At XP2011 in Madrid, Matt Wynne and I ran a workshop called Extreme Startup. This is a workshop that we devised to simulate the environment of a startup, where there is high uncertainty as to what the market wants, and teams must iterate rapidly to develop a product. The accepted agile engineering practices are supposed to support working in an iterative fashion, with changes of direction and strategy, without compromising quality. We wanted to see what happened when we increased the frequency of iteration, under the pressure of competition. Would the practices help? Or would some (or all) of them fall by the wayside?
We asked the participants to form teams, to compete against each other. Most formed pairs. The task we set them was to build a small webserver that could respond to requests that we would send them. We didn’t tell them in advance what the requests would be, the only way for them to discover this was to build something, launch it into the marketplace, and see what they received. For each request, the response was scored, and running totals kept for each teams score. We displayed a leaderboard on screen throughout the session.

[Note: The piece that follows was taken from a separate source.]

Simulation summary

Formula & Symmetry & Method & Result & measured \\
\hline
Co$_{4}$Si & P$\bar{3}$m1 & r²SCAN & largest atomic moment 2.01 μB; magnetisation 1.19 T; size of the spin polarisation at Fermi level 27 %; lead of parallel spins over the best other order 69 meV per magnetic atom & - \\
Fe2SiSe4 & P-42m & r²SCAN & largest atomic moment 3.22 μB; magnetisation 0.00 T; lead of parallel spins over the best other order -169.7 meV per magnetic atom & Fe2SiSe4 (olivine-type orthorhombic, Pnma): ordered moment 4.04 μB (for Fe, 80 K, powder neutron diffraction) \\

We played the main part of the game for about an hour, and the atmosphere was tense. Pairs huddled over laptops, tailing logs, programming solutions, checking their scores. The competition was tight, and the top of the leaderboard changed often throughout the session. We spent some time peering over their shoulders to try and determine their various strategies.

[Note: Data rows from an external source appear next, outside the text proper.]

We ran PBEsol on cubic Ni2In (space group Fd-3m, cubic) (remark: without LO-TO splitting) and found that its highest zone-center phonon frequency is 333 cm-1.

We ran r²SCAN+D3(BJ)-ATM on tetragonal Li2InGaS4 (space group I-4, tetragonal) and found that its mean electron effective mass is 0.35 m_e.

When tetragonal CdSe (space group I4/m, tetragonal) is calculated with CAM-B3LYP (remark: without LO-TO splitting), the highest zone-center phonon frequency is 223 cm-1.

We ran PBEsol+SOC on rhombohedral MgTi2C (space group R-3m, rhombohedral) and found that its density of states within about 0.2 eV of the Fermi level is 0.571 states/eV per atom and its mean Fermi velocity is 2.516 10⁵ m/s.

When tetragonal LuScO2S (space group P4mm, tetragonal) is calculated with rSCAN, the calculated band gap is 3.5 eV.

We ran PBEsol on monoclinic Sr2Ni2Ru2Si3Ge (space group C2, monoclinic) (+1.5% biaxial (001) strain at constant perpendicular cell length) and found that its density of states within about 0.2 eV of the Fermi level is 0.414 states/eV per atom, its energy relative to the unstrained cell is 5.312 meV/atom and its mean in-plane stress, positive in tension is 3.100 GPa.

We ran HISS on trigonal Li3YSc2S3Te3 (space group P31m, trigonal) and found that its calculated band gap is 2.4 eV.

We ran r²SCAN on monoclinic Mg2HfGe3O10 (space group Cm, monoclinic) and found that its density is 5.570 g/cm³, its mean distance to the nearest neighbour is 1.892 Å, its lattice constant a is 9.787 Å, its lattice constant b is 3.733 Å, its lattice constant c is 9.878 Å and its β of the conventional cell is 91.74 °.

When orthorhombic YNaSSe (space group Cmmm, orthorhombic) is calculated with PBEsol, the hole mass (harmonic mean over directions) is 0.386 m_e, the shear modulus (Hill average) is 33.30 GPa, the Young's modulus (Hill average) is 83.60 GPa, the Poisson's ratio (Hill average) is 0.255 and the longitudinal speed of sound in a polycrystal is 5.054 km/s.

We ran BEEF-vdW on trigonal Ta2Nb3VC3 (space group P3m1, trigonal) and found that its calculated band gap is 0.0 eV.

We ran TM on orthorhombic NbMo2 (space group Cmcm, orthorhombic) (at 2 GPa) and found that its volume is 16 Å³/atom.

When MgCu2-type BaPt2 is calculated with PBEsol, the density of states within about 0.2 eV of the Fermi level is 0.582 states/eV per atom, the Drude plasma energy (mean over directions) is 3.728 eV and the resistivity times mean free path, ρλ (mean over directions) is 17.24 10⁻¹⁶ Ω m².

After an hour or so, we called the end of the competition. As a group, we reflected on the exercise, and the decisions that people had made. There were varying strategies, but a common thread was that under the pressure of the competition and varying requests, people had coded quickly, and perhaps messily, and had not written many tests. They weren’t particularly proud of what they had written, but it had worked. Presumably it was “good enough” for the task in hand.
We want to run this session again, and we want to take more notice of how the scores vary throughout the session. Perhaps we can plot a graph and maybe tie specific events or phases back to particular aspects of the graph. We also wonder what would happen if we ran the exercise over a longer timescale, perhaps a whole day. It wouldn’t be possible for people to maintain the same intensity and concentration over a whole day, so we wonder how their strategy would change. I also wonder what would happen if the teams were larger.
This is definitely a fun exercise. We hope to run it again in future, and some of the particpants from XP2011 have gone on to run the session with their own user groups.